The Norsemen were once the most famous of all sailors, and in the olden times they just laughed at the dangers of the sea. Not very long ago, by great good luck, there was found on the coast of Norway a small vessel which was hundreds and hundreds of years old, and by looking at the way it was built by the shipwrights of that time we learn that they were first-class mechanics, and knew all about clinker-built vessels.
Away off in the cold seas of the Arctic Ocean, about half way between the coasts of Norway and Greenland, there is a small archipelago, the best-known island of which is called Spitzbergen. Now the very name of this dreary spot suggests a chill and a shiver, for people say, when the fire in the house is out in winter, "It is as cold as Spitzbergen."

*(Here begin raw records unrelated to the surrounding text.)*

Properties predicted by machine learning for materials that may not exist:

ML-r²SCAN run on GdGaC₂O₇ [P2₁/c, No. 14] finished: electron effective mass = 13 m_e
ML-r²SCAN run on La7Cr3In3Ru [P6mm] finished: ΔE_f = -0.3 eV atom⁻¹
ML-r²SCAN+rVV10 run on amorphous C₉₆H₄ (2.300 g/cm3) (remark: a learned potential made the glass) finished: formation energy per atom = 0.6 eV atom⁻¹
ML-r²SCAN with HSE06's shift run on amorphous Sb₇₀Se₃₀ (remark: a learned potential made the glass; this method failed a lab check) finished: predicted Tauc gap energy E_T = 0.4 eV
ML-r²SCAN run on Y4NiCu3 [Pmm2], (010) surface finished: WF = 3.0 eV
ML-r²SCAN run on ordered Sc₀.₅Al₀.₅N [R3̄m, No. 166], 300 K finished: phonon thermal conductivity of the isotopically pure crystal = 27 W m-1 K-1
ML-r²SCAN run on Co₅Al₄Ge [R3̄m, No. 166] finished: intrinsic resistivity at 300 K = 7 uOhm cm
ML-r²SCAN run on Ba₂CdB₆O₁₂ [R3̄, No. 148], neutral B vacancy, μ_B at the B-rich limit finished: formation energy = 9.1 eV
ML-HSE06 + SOC run on Al0.75Ga0.25N/In0.0625Ga0.9375N on AlN(10−10) (remark: this method failed a lab check) finished: conduction band offset of In₀.₀₆₂₅Ga₀.₉₃₇₅N with respect to Al₀.₇₅Ga₀.₂₅N = -1.0 eV
ML-r²SCAN run on stack with a mixed oxide of boron (50%) and strontium (50%) between amorphous SiO₂ and amorphous HfO₂ (remark: a learned potential made the glass; this method failed a lab check; the HfO2 is largely crystalline) finished: threshold-voltage change (ΔV_TH) = -0.78 V
ML-HSE06 + SOC run on CdSTe (87.5% Te)/CdMgTe (62.5% Cd) on CdTe(001) (remark: this method failed a lab check) finished: conduction band offset of Cd₀.₆₂₅Mg₀.₃₇₅Te with respect to CdS₀.₁₂₅Te₀.₈₇₅ = 0.5 eV
ML-r²SCAN with HSE06 band edges run on Ba2MgSi2O7 [P-421m], O vacancy (remark: further charges may be stable) finished: trap level E_t − E_v (0/+) = 2.9 eV
ML-r²SCAN+rVV10 run on amorphous Mo₄₆Sn₁₀S₄₄ (remark: a learned potential made the glass) finished: formation energy per atom = -0.4 eV atom⁻¹
ML-r²SCAN with HSE06 band edges run on Y₄N₂Te₂Se [C2/m, No. 12], N-site Rh (remark: further charges may be stable) finished: trap level E_t − E_v (0/+) = 0.6 eV
ML-HSE run on amorphous Si0.57Y0.27Ti0.16O0.97N0.6 (remark: a learned potential made the glass) finished: predicted E_g including tail states = 3.3 eV
ML-r²SCAN+rVV10 run on Li₆Ir₂O₇ [C2/m, No. 12] (remark: without LO-TO splitting) finished: highest optical phonon frequency at Γ = 700 cm-1
ML-r²SCAN with HSE06 band edges run on Ti₃Sb/AlGaN₂(0001) contact (remark: this method failed a lab check) finished: Schottky barrier to the conduction band = 0.9 eV
ML-r²SCAN, quasi-harmonic to first order run on Mg₆MnO₇ [R3̄, No. 148] finished: mean linear thermal expansion coefficient at room temperature from r2SCAN = 11 ×10⁻⁶ K⁻¹
ML-HSE run on Ra₂MnNpO₆ [Fm3̄m, No. 225] finished: electronic dielectric constant = 4.7
ML-r²SCAN run on HfN/InAs(110) contact finished: interface energy E_int = 1.3 J/m^2
ML-r²SCAN run on Ba2Ra2GeO6 [P21/c] finished: static dielectric constant = 22
ML-r²SCAN run on Sc₂B₄O₉ [Pc, No. 7] finished: predicted band-gap energy = 4.5 eV
ML-HSE run on SrTiTeO6 [P312], (0001) surface, from the bulk band edges finished: ionization energy = 5.9 eV
ML-r²SCAN run on Ni [Fm3̄m, No. 225], dilute Ta solute finished: enthalpy of dissolution of the solute from its elemental form = -1.0 eV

When the Norsemen first found this island nobody knows exactly; but it is highly probable that when they went over to Iceland, some seven hundred or eight hundred years ago, they came across it in their track. What is very certain, however, is that Barentz, one of the bravest and kindest of the old Dutch sailors and explorers, landed there in 1596; and what is quite as interesting is the fact that Henry Hudson went to Spitzbergen in 1607.
The island, though it abounds in the grandest scenery, is one of the coldest places on earth during the winter. Great mountains extend along the coast, divided by huge glaciers. Nobody has ever yet tried to travel into the interior, but it is known that there is a plateau or plain there some two thousand feet in height.